The __iFOO__ methods are supposed to do in-place modification if
possible, but it is up to the class writer to make them do so. In the
case of your example, you specifically created an __iadd__ method that
didn't even attempt in-place modification. What did you expect it to do?
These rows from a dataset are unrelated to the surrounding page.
Calculated properties

compound & system & functional & remark & result \\
\hline
amorphous InGaZnO4 (cooled at 3 K/ps) & O atom (neighbours Zn at 1.84 Å (which has 4 O), Ga at 1.88 Å (5 O), In at 2.14 Å (6 O); 2.32 Å from the defect) at an O vacancy (charge 0; the missing O was bonded to 1 In, 1 Ga and 2 Zn; nearest metals Ga at 1.6 Å, Zn at 1.9 Å, Zn at 2.5 Å, In at 2.5 Å and Ga at 3.5 Å) & LAK on r2SCAN geometries & such values missed their lab check; a learned potential made the glass & C_Q (e²qQ/h) of ¹⁷O -2.72 MHz; quadrupolar asymmetry 0.62 \\
amorphous multicomponent oxide with In, Ga and Zn cations in a mole ratio of 2:1:1 & O atom (bonded to 2 In and 1 Ga at 1.84 to 2.18 Å), defect-free quenched configuration #6 & HSE06 on r2SCAN geometries & such values missed their lab check; a learned potential made the glass & C_Q (e²qQ/h) of ¹⁷O 5.69 MHz \\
Simulation summary

compound, space group, functional, remark, result
Ge3AsP2, C2/m, rev-vdW-DF2, -, E_form 0.0 eV per atom
"film of BeTe (110) (F4̄3m) on MoSe₂ (0001) (P6₃/mmc), lattice match 2", -, r²SCAN+rVV10 with HSE06 band edges, -, VBM of BeTe relative to MoSe₂ -0.177 eV; CBM of BeTe relative to MoSe₂ 0.806 eV
I4/mmm Na4OI2(001) on P31c Si3N4(10-10), -, r²SCAN+rVV10 with HSE06 band edges, -, VBM of Na₄OI₂ relative to Si₃N₄ 0.698 eV; CBM of Na₄OI₂ relative to Si₃N₄ -1.72 eV
As₂Ga₂O₇Sr, "R32, #155", derived from HSE06 and from an estimate of the branch point (r²SCAN), -, shifted branch-point energy relative to the conduction band minimum -2.766 eV
film of K₂SiF₆ (110) (Fm3̄m) on SiC (110) (F4̄3m), -, r²SCAN+rVV10 with HSE06 band edges, -, VBM of K₂SiF₆ relative to SiC -5.56 eV; CBM of K₂SiF₆ relative to SiC 2.41 eV
4H-SiC with an a-Hf₀.₅Sc₀.₅O₁.₂₇N₀.₃₂ overlayer, -, dielectric-dependent PBE0, a learned potential made the glass, calculated insulator band gap 4.72 eV
film of BaPdS₂ (110) (Cmcm) on SrSb₂O₆ (112̄0) (P3̄1m), -, r²SCAN+rVV10 with HSE06 band edges, -, VBM of BaPdS₂ relative to SrSb₂O₆ 3.04 eV; CBM of BaPdS₂ relative to SrSb₂O₆ -0.609 eV
HfZr, Pmma, r2SCAN, -, net magnetization 0.0 μ_B/atom
film of Ni (001) on ZrO2-ended cubic perovskite-structured BaZrO₃ (001), -, r²SCAN+rVV10 with HSE06 band edges, -, n-type Schottky barrier height 1.75 eV
"ZnV₂O₆ (001) (C2/m)/Si (111) (Fd3̄m) junction, lattice match 4", -, r²SCAN+rVV10, -, shortest interfacial contact distance 1.65 Å
Pm-3m PrCd(110) on F-43m BP(110), -, r²SCAN+rVV10, -, shortest interfacial contact distance 2.50 Å; interface dipole barrier -1.98 eV
P63/m Nb3Te4(10-10) on Fm-3m Au(111), -, r²SCAN+rVV10, -, work of separation (WoS) 1.36 J m-2; shortest interfacial contact distance 2.71 Å; contact potential -1.66 eV
film of CaNb₂O₆ (100) (Pbcn) on Ge₂ON₂ (100) (Cmc2₁), -, r²SCAN+rVV10 with HSE06 band edges, -, VBM of CaNb₂O₆ relative to Ge₂ON₂ 2.26 eV; CBM of CaNb₂O₆ relative to Ge₂ON₂ 3.09 eV
"VNi₃ (101) (I4/mmm)/NaMgAs (101) (P4/nmm) junction, lattice match 3", -, r²SCAN+rVV10, this method failed a lab check: work of separation, work of separation (WoS) 1.99 J m-2
WN (0001) (P6̄m2)/Zr₃GeO₈ (101) (I4̄2m) junction, -, r²SCAN+rVV10, -, shortest interfacial contact distance 1.91 Å; interface dipole barrier 2.09 eV
"AlAs₀.₁₈₇₅P₀.₀₆₂₅Sb₀.₇₅/GaP₁₋ₓSbₓ (x = 0.5), (001) orientation, at the in-plane lattice constant of InP", -, HSE06+SOC, -, CBM of GaP₀.₅Sb₀.₅ relative to AlAs₀.₁₈₇₅P₀.₀₆₂₅Sb₀.₇₅ -0.101 eV; VBM of AlAs₀.₁₈₇₅P₀.₀₆₂₅Sb₀.₇₅ relative to GaP₀.₅Sb₀.₅ -0.0918 eV; calculated band gap Eg of AlAs₀.₁₈₇₅P₀.₀₆₂₅Sb₀.₇₅ 1.26 eV; calculated band gap Eg of GaP₀.₅Sb₀.₅ 1.07 eV
film of C (100) (Fd3̄m) on Ba₄As₂O (001) (I4/mmm), -, r²SCAN+rVV10 with HSE06 band edges, -, VBM of C relative to Ba₄As₂O -1.67 eV; CBM of C relative to Ba₄As₂O 2.50 eV
"Sn (110) (I4₁/amd)/Ti₃AlC₂ (0001) (P6₃/mmc) junction, lattice match 2", -, r²SCAN+rVV10, -, work of separation (WoS) 3.21 J m-2; shortest interfacial contact distance 2.82 Å; contact potential -0.343 eV
C (0001) (P6₃/mmc)/SnF₃ (100) (Fm3̄m) junction, -, r²SCAN+rVV10, -, shortest interfacial contact distance 2.80 Å; interface dipole barrier -0.350 eV
"InP/Hg₀.₂₅Cd₀.₇₅S₀.₄₃₇₅Se₀.₅₆₂₅, (110) orientation, at the in-plane lattice constant of InP", -, HSE06+SOC, -, VBM of InP relative to Hg₀.₂₅Cd₀.₇₅S₀.₄₃₇₅Se₀.₅₆₂₅ 0.290 eV; calculated band gap Eg of InP 1.38 eV; calculated band gap Eg of Hg₀.₂₅Cd₀.₇₅S₀.₄₃₇₅Se₀.₅₆₂₅ 1.14 eV
"ScGe₂ (010) (Cmcm)/W (111) (Im3̄m) junction, lattice match 3", -, r²SCAN+rVV10, -, work of separation (WoS) 4.36 J m-2; shortest interfacial contact distance 2.48 Å; contact potential 0.876 eV
Ba₂Nb₅O₉ (001) (P4/mmm)/SnSe (010) (Cmcm) junction, -, r²SCAN+rVV10, -, shortest interfacial contact distance 2.80 Å; interface dipole barrier -0.341 eV
La2NiGaSi2, Imm2, r2SCAN, -, E_form -0.8 eV per atom
AgCuAl2Te4, I-4, r2SCAN, -, modulus of elasticity in shear 22 GPa; Young's modulus (Y) 57 GPa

> but as the following snippet shows - that's not the case:
>
>
> class Foo(object):
> def __add__(self, o):
> return "__add__"
>
> def __iadd__(self, o):
> return "__iadd__"
>
>
> a = Foo()
> a += 1
> print a
>
> a = Foo()
> b = Foo()
> c = a + b
> print c
>
> So you see, the first += overrides a with the returned value of
> __iadd__.
That's because you told it to do that. If you told it to do something
more sensible, it would have done so. Lists know how to do in-place
modification:
>>> id(L) # from above
3083496716L
>>> L *= 5
>>> id(L)
3083496716L
>>> L = L*5
>>> id(L)
3083496972L
--
Steven.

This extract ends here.